NETHERLANDS - The Dutch pension fund of energy giant Shell pulled back a major recovery on its investments last year and delivered a 26% return on assets.

With the addition of a €2bn contribution from the sponsoring company, the pension fund's assets rose by over 50% to €15bn by the end of 2009, according to officials.

The scheme's cover ratio rose to 121% by the end of 2009 on the back of its recovery, after hitting a low of 80% in 2008.

In order to improve asset management and risk management, the pension fund said it has decided to restructure its own organisation into a management bureau with external investment experts, to give wider board support.
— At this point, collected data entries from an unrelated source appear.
Simulation summary

PET-OMat-S+D3(BJ) (machine-learned potential) gives HfZrS2Se2 (Pm) (remark: without LO-TO splitting) a highest zone-center phonon frequency of 310 cm⁻¹.
PBE predicts that HfNbTi2O8 (Pmmm, No. 47) (biaxially strained by +1% in the (100) plane) has a largest spin moment on one atom of 0.174 μB, an energy relative to the unstrained cell of 2.190 meV/atom and a mean in-plane stress, positive in tension of 3.269 GPa.
PBEsol gives TlTi5S8 (C2/m, No. 12) (biaxially strained by +2.4% in the (001) plane, cell otherwise fixed) a density of states within about 0.4 eV of the Fermi level of 0.624 states/eV per atom, an energy relative to the unstrained cell of 10.03 meV/atom and a mean in-plane stress, positive in tension of 3.738 GPa.
When ZnMn2O4 (I41/amd) is measured, the volume is 10.80 Å³/atom (diffraction). PBE+U predicts that ZnMn2O4 (Fddd) has a volume of 11.3 Å³ per atom.
LDA predicts that Sn3PtTe8 (C2/m, No. 12) has a formation energy of -0.19 eV per atom.
WC gives Li6CoMnN4 (I222, No. 23) (biaxially strained by -0.75% in the (001) plane) (remark: doubtful) a density of states within about 0.4 eV of the Fermi level of 0.402 states/eV per atom, an energy relative to the unstrained cell of 1.011 meV/atom and a mean in-plane stress, positive in tension of -2.542 GPa.
HSE06@PBE predicts that BiGaO3 (C2/m, No. 12) (-0.8% [001] uniaxial strain) has a calculated band gap of 2.58 eV.
LDA gives WSSe (Cm, No. 8) (biaxially strained by -1.6% in the (100) plane) a hole mass (harmonic mean over directions) of 0.843 m_e.
r²SCAN gives KLaSn2O6 (P4/mmm, No. 123) (+6.75% [110]/[001] shear strain) a calculated smallest direct gap of 2.696 eV.
r²SCAN gives GaScBN3 (P3m1, No. 156) (same cell size and shape as GaAlBN3) a calculated smallest direct gap of 3.408 eV.
SevenNet-l3i5 (machine-learned potential) gives Sb2V2P3Cl3 (Pmm2, No. 25) (remark: without LO-TO splitting) a highest zone-center phonon frequency of 546 cm⁻¹.
LDA predicts that CoIn3Cu2 (P4mm, No. 99) (P = 1.5 GPa) has a calculated band gap of 0.00 eV.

It has also tightened the guidelines on investment portfolios managed by Shell's asset management company SAMCo and has extended its requirements for reporting, through a new risk measurement system applied across the entire investment portfolio.

A new investment committee, which will include an external adviser, will in future scrutinise all proposals and reports from SAMCo before they are put to the board.

"Although most expertise is at SAMCo, the board has the final responsibility on investment policy," commented Bjorn Fermin, the chairman of the investment committee, who noted pensions regulator De Nederlandsche Bank requires pension funds to improve their processes and expertise on investments.

At the same time, the Shell pension fund has now appointed Garmt Louw as successor to chairman Kees Linse, who left the company earlier this year.

Louw has worked at Shell since 1977, though mainly in human resources roles aside from a stint between 2002 and 2004 at ABN Amro, where he was also employed as chairman of its €9bn pension fund.

The Stichting Pensioenfonds Shell saw its assets drop by over 43% in 2008, largely as a result of a 56.7% loss on its 70% equity allocation and through a decrease in the value of its relatively large fixed income allocation to emerging markets and corporate bonds.

The scheme shifted 20% of its equity investments to its fixed income allocation in 2008 in a response to the developments in the financial markets and has since created a new alternatives portfolio worth 5% of its total assets.

Officials said the team and structural adjustments were made ahead of the scheme's new strategic benchmark of 35% fixed income, 45% equity and 20% alternatives, which must have been implemented by the end of 2011.